Her platform issue is preventing violence in the schools. Anjel is the daughter of Hiawatha Francisco and Andrea Johnson. She also won the award for ad sales in the program and $100 for her blue evening gown. She sang "Out Here on My Own" for talent.
In Muskegon, she will be singing "Just to Hear You Say That You Love Me," which is "new for me. I thought about dancing, but I wasn't sure I could choreograph something people would enjoy.
Anjel and First Runner-up Mekayla Diehl, 18, of Union, a student at Albion College, split $100 for tying in the swimsuit competition.
Tiffany, 17, will be a senior at Niles High School and also competes on the state-champion FFA parliamentary procedure team at Ross Beatty High School.
Tiffany won the inaugural Outstanding Teen contest over Elizabeth Kolden of Dowagiac.
Tiffany, daughter of David and Cheryl Rogers and a member of Country Trailblazers 4-H club, is also the reigning 156th Cass County Fair queen.
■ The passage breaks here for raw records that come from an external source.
A fitted model's guesses for possibly hypothetical materials (not calculations)

In0.9375Ga0.0625As/AlSb on ZnTe(001)
functional: ML-HSE06 with spin–orbit coupling
remark: this method failed a lab check
electron barrier from In0.9375Ga0.0625As into AlSb: 1.37 eV

In0.6875Ga0.3125As/Al0.75Ga0.25As on In0.5625Al0.4375P(001)
functional: ML-HSE06 with spin–orbit coupling
remark: this method failed a lab check
electron barrier from In0.6875Ga0.3125As into Al0.75Ga0.25As: 0.80 eV

ZnCdSe (Zn fraction 0.5)–In0.1875Al0.8125As0.6875Sb0.3125 heterointerface, pseudomorphic on In0.625Al0.375As(001)
functional: ML-HSE06 with spin–orbit coupling
remark: this method failed a lab check
electron barrier from Zn0.5Cd0.5Se into In0.1875Al0.8125As0.6875Sb0.3125: 0.80 eV

Ge–SiGe (Ge fraction 0.6875) heterointerface, pseudomorphic on Si0.15625Ge0.84375(001)
functional: ML-HSE06 with spin–orbit coupling
remark: this method failed a lab check
electron barrier from Ge into Si0.3125Ge0.6875: -0.12 eV

GaSb/Al0.0625Ga0.9375Sb on InP(001)
functional: ML-HSE06 with spin–orbit coupling
remark: this method failed a lab check
electron barrier from GaSb into Al0.0625Ga0.9375Sb: -0.01 eV

Hg0.6875Mg0.3125Se/In0.25Al0.75As0.1875Sb0.8125 on GaAs(001)
functional: ML-HSE06 with spin–orbit coupling
remark: this method failed a lab check
electron barrier from Hg0.6875Mg0.3125Se into In0.25Al0.75As0.1875Sb0.8125: 1.00 eV

Si0.5Ge0.5/Si0.9375Sn0.0625 on GaP0.625Sb0.375(001)
functional: ML-HSE06 with spin–orbit coupling
remark: this method failed a lab check
electron barrier from Si0.5Ge0.5 into Si0.9375Sn0.0625: -0.26 eV

In0.25Ga0.75As/In0.3125Ga0.6875As0.1875P0.8125 on InP(110)
functional: ML-HSE06 with spin–orbit coupling
remark: this method failed a lab check
electron barrier from In0.25Ga0.75As into In0.3125Ga0.6875As0.1875P0.8125: 0.26 eV

Hg0.6875Mg0.3125Te/Hg0.625Zn0.375Te on CdSe0.5625Te0.4375(110)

She enjoys playing piano, equestrian vaulting, playing soccer, scrapbooking, spending time with friends and family and showing draft horses at state and international shows.
Her grandparents, Irv and Dorothy Frost, were grand marshals of the 2005 fair parade.
In Tiffany's 12 years of 4-H, she has showed draft horses, sheep, pigs, chickens, ducks, dogs and a variety of still exhibits.
In 2002, Tiffany entered the adult draft horse showmanship class, showed against her 4-H leaders and "to everyone's surprise, and my own, I won."
Tiffany shows internationally at the Great Lakes International Draft Horse Show in Lansing against competitors from Canada and all across the United States.
Tiffany, who was 2004 fair princess, belongs to the Drafted! draft horse club.
"I think we will see a lot of each other (in Muskegon) because I think we're doing dance numbers together," Anjel said Tuesday night.
It was Tiffany who choreographed the opening number of the Miss Cassopolis pageant, so they were already acquainted.
"Tiffany was my dance teacher," Anjel said.
Anjel has no plans for this summer beyond preparing for the Miss Michigan pageant, which is "pretty time-consuming," although she has enjoyed having an excuse to go clothes shopping.
"I'm a jeans and T-shirts kind of girl," she said, "so we had to shop for dresses and casual wear to wear throughout the week. It's been quite an experience. I'm exhausted, but I had fun while doing it."
"I've had a number of practices and rehearsals, perfecting talent and making sure my interview skills are on point," she said.
"I've had a lot of the same stuff as Anjel," Tiffany said. "Practicing talent, rehearsing on stage and trying to get comfortable with all the different phases of the competition. I'm still doing the fair with the same number of animals, I'm just going to focus on that more after the pageant. We won't start practicing (with FFA for nationals) until August. We get a break over the summer."
On May 1, Tiffany and her FFA teammates put on a meeting-conducting exhibition for the Cass County Board of Commissioners.
The squad, coached by Bill Butcher, also includes Chris Davison, Stephanie Stickle, Meg Hein, Kyle Miller, Ryan Stover, Kayla Green and R.J. Lee and Oct. 22-24 goes up against 43 of the nation's outstanding FFA programs in Indianapolis.
Tiffany borrowed Chairman Bob Wagel's gavel and, from the head of the horseshoe-shaped commissioners' table, kept the proceedings moving at such a blistering pace that at least one adult commented she could always become an auctioneer.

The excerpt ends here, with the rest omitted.